The Port Authority has offered to guarantee construction loans for two of Silverstein's buildings—Towers 3 and 4—if the developer can raise $300 million in private funding. That is $50 million more than Silverstein Properties offered the Authority last month in his latest proposal, sources familiar with the offer said. But the Authority’s offer is much more generous that its last one, which asked Silverstein for $625 million, and only offered to back loans for one tower.

 

Initially, Silverstein intended to build three towers in the eastern half of the site, along Church Street, but a weakened credit market has kept him from raising money in the private market. The developer offered to put up $250 million of his own money toward the construction of Towers 3 and 4—and suspend indefinitely construction of the more costly Tower 2—on Feb. 10, but the Port rejected the proposal.

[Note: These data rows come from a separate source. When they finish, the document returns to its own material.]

zinc-blende Ge0.5Si0.5	-	N(i) center, ordered approximant, net defect charge -1 e, 1×10²⁶ defects/m³, e-ph scattering omitted	PBEsol (partly with r²SCAN force constants) + T-matrix and Boltzmann transport	the same calculation in r2SCAN missed its lab check on dopants that give free carriers; from a small supercell, whose images affect the defect strongly; the real, disordered material conducts heat much less well	average phonon-defect scattering rate at 0.5 THz due to force-constant changes only 0.049 ns⁻¹; average phonon-defect scattering rate at 1 THz due to force-constant changes only 1.0 ns⁻¹; average phonon-defect scattering rate at 1.5 THz due to force-constant changes only 13 ns⁻¹; average phonon-defect scattering rate at 2 THz due to force-constant changes only 110 ns⁻¹; average phonon-defect scattering rate at 3 THz due to force-constant changes only 71 ns⁻¹; average phonon-defect scattering rate at 4 THz due to force-constant changes only 60 ns⁻¹
bixbyite In2O3	Ia-3	W on In's site, C2-symmetric In site, charge +3, no free-carrier scattering, 1e20 defects/cm³	r²SCAN + T-matrix and Boltzmann transport	this method missed its lab check on dopants that give free carriers; the defect's scattering is probably a little low	average phonon-defect scattering rate at 0.5 THz due to force-constant changes only 0.069 ns⁻¹; average phonon-defect scattering rate at 1 THz due to force-constant changes only 1.0 ns⁻¹; average phonon-defect scattering rate at 1.5 THz due to force-constant changes only 5.0 ns⁻¹; average phonon-defect scattering rate at 2 THz due to force-constant changes only 18 ns⁻¹; average phonon-defect scattering rate at 3 THz due to force-constant changes only 110 ns⁻¹; average phonon-defect scattering rate at 4 THz due to force-constant changes only 110 ns⁻¹
zinc-blende ZnSe	#216	Mg(Zn) center, charge q = 0, n_def = 1×10²⁰ cm⁻³	PBEsol (partly with r²SCAN force constants) + T-matrix and Boltzmann transport	the same calculation in r2SCAN missed its lab check	average phonon-defect scattering rate at 0.5 THz due to force-constant changes only 0.014 ns⁻¹; average phonon-defect scattering rate at 1 THz due to force-constant changes only 0.40 ns⁻¹; average phonon-defect scattering rate at 1.5 THz due to force-constant changes only 8.8 ns⁻¹; average phonon-defect scattering rate at 2 THz due to force-constant changes only 18 ns⁻¹; average phonon-defect scattering rate at 3 THz due to force-constant changes only 3.7 ns⁻¹
diamond cubic Si	#227	C(i) center, charge q = 0, n_def = 1×10²⁰ cm⁻³	r²SCAN + T-matrix and Boltzmann transport	this method missed its lab check; rough, as its electronic state depends on the k-points; rough, as an atom is too loosely held to be harmonic	average phonon-defect scattering rate at 1 THz due to force-constant changes only 0.55 ns⁻¹; average phonon-defect scattering rate at 1.5 THz due to force-constant changes only 3.7 ns⁻¹; average phonon-defect scattering rate at 2 THz due to force-constant changes only 20 ns⁻¹; average phonon-defect scattering rate at 3 THz due to force-constant changes only 240 ns⁻¹; average phonon-defect scattering rate at 4 THz due to force-constant changes only 130 ns⁻¹; average phonon-defect scattering rate at 6 THz due to force-constant changes only 86 ns⁻¹
argutite (GeO2)	-	As(Ge) center, 1×10²⁰ cm⁻³ of defects in the +1 charge state, neglecting phonon-carrier scattering	PBEsol (partly with r²SCAN force constants) + T-matrix and Boltzmann transport	the same calculation in r2SCAN missed its lab check on dopants that give free carriers; the defect's scattering is probably a little low; the change in the bonds probably reaches beyond the atoms calculated	average phonon-defect scattering rate at 1.5 THz due to force-constant changes only 0.044 ns⁻¹; average phonon-defect scattering rate at 2 THz due to force-constant changes only 0.15 ns⁻¹; average phonon-defect scattering rate at 3 THz due to force-constant changes only 0.96 ns⁻¹; average phonon-defect scattering rate at 4 THz due to force-constant changes only 4.7 ns⁻¹; average phonon-defect scattering rate at 6 THz due to force-constant changes only 20 ns⁻¹; average phonon-defect scattering rate at 8 THz due to force-constant changes only 18 ns⁻¹
β-Ga2O3	-	As(O) center, threefold-coordinated O site with two tetrahedral Ga neighbors, -1 charge state, As displaced off-site, free-carrier scattering neglected, defect concentration 1×10²⁰ cm⁻³	PBEsol (partly with r²SCAN force constants) + T-matrix and Boltzmann transport	the same calculation in r2SCAN missed its lab check on dopants that give free carriers; the defect's scattering is probably a little low	average phonon-defect scattering rate at 1.5 THz due to force-constant changes only 6.9 ns⁻¹; average phonon-defect scattering rate at 2 THz due to force-constant changes only 43 ns⁻¹; average phonon-defect scattering rate at 3 THz due to force-constant changes only 110 ns⁻¹; average phonon-defect scattering rate at 4 THz due to force-constant changes only 110 ns⁻¹; average phonon-defect scattering rate at 6 THz due to force-constant changes only 110 ns⁻¹
ZnInGaO4	R3m	Hf on In's site, ordered model, charge +1, no free-carrier scattering, 1e20 defects/cm³	HSE06 (partly with r²SCAN force constants) + T-matrix and Boltzmann transport	the same calculation in r2SCAN missed its lab check on dopants that give free carriers; the defect's scattering is probably a little low; the real, disordered material conducts heat much less well	average phonon-defect scattering rate at 0.5 THz due to force-constant changes only 0.0030 ns⁻¹; average phonon-defect scattering rate at 1 THz due to force-constant changes only 0.045 ns⁻¹; average phonon-defect scattering rate at 1.5 THz due to force-constant changes only 0.36 ns⁻¹; average phonon-defect scattering rate at 2 THz due to force-constant changes only 3.5 ns⁻¹; average phonon-defect scattering rate at 3 THz due to force-constant changes only 39 ns⁻¹; average phonon-defect scattering rate at 4 THz due to force-constant changes only 34 ns⁻¹
zinc-blende AlAs	#216	Fe(i) center, neutral defect with 2 unpaired electrons, concentration 1 × 10²⁰ cm⁻³	r²SCAN + T-matrix and Boltzmann transport	this method missed its lab check; leaves out scattering by the defect's spin or reorientation	average phonon-defect scattering rate at 0.5 THz due to force-constant changes only 0.0040 ns⁻¹; average phonon-defect scattering rate at 1 THz due to force-constant changes only 0.066 ns⁻¹; average phonon-defect scattering rate at 1.5 THz due to force-constant changes only 0.39 ns⁻¹; average phonon-defect scattering rate at 2 THz due to force-constant changes only 1.9 ns⁻¹; average phonon-defect scattering rate at 3 THz due to force-constant changes only 22 ns⁻¹; average phonon-defect scattering rate at 4 THz due to force-constant changes only 23 ns⁻¹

In January, an arbitration panel gave Silverstein and the Port Authority until March 12 to produce a new construction schedule and financing plan for the site’s eastern half, or have the panel impose one of its own. In addition to the 1,776-foot office tower at One World Trade Center and $3.2 billion transportation hub, the Authority is responsible for almost all the underground infrastructure and utility work on the 16-acre site, projects critical for Silverstein because they will determine when his buildings are ready for occupancy.

While there has been no indication that Silverstein will accept the Port Authority’s latest offer, it has the distinction of being the first in months that did not draw an immediately negative reaction from Silverstein.

"We are pleased that the Port Authority has responded to our February 10 offer with their own proposal, which we are currently studying," Bud Perrone, a spokesman for Silverstein Properties, said in response to the offer. "We will continue to work with the Port Authority and other stakeholders in order to achieve an agreement that will protect the public’s interests and ensure the World Trade Center is rebuilt in a timely manner."

For Silverstein, the devil may be in the details. The Authority’s offer stipulates Silverstein must:

• Pre-lease 500,000 square feet of the tower's office space—about a quarter of its total 2.1 million square feet—within two years of signing a new construction agreement before the agency will back any loans, at rates almost double the average asking rent for high-grade office space in Lower Manhattan.

• Rework the tower’s design to bring down construction costs.

• Continue to pay ground rent on the proposed sites for his three towers until his insurance proceeds—collected after the destruction of the original World Trade Center—run out.

 

In addition, the Authority insists that the city financially contribute towards construction at the site. It wants the city to wave its payments in lieu of taxes due over the next 30 years. That would save the agency millions of dollars that could be rededicated to Trade Center projects. Mayor Michael Bloomberg has yet to comment directly on the Port's latest offer.

In a statement released Thursday evening, New Jersey Gov. Chris Christie he hoped the latest offer from the Authority—control of which Christie shares with New York’s Gov. David Paterson-—would be looked at as a fair compromise.

“We simply cannot delay any longer on the World Trade Center site, which is why I have worked with the Port Authority to put together a thoughtful and substantive counter-proposal," Christie said in a statement. "This is a good first step we must all quickly build upon so we can come to a timely and meaningful conclusion.”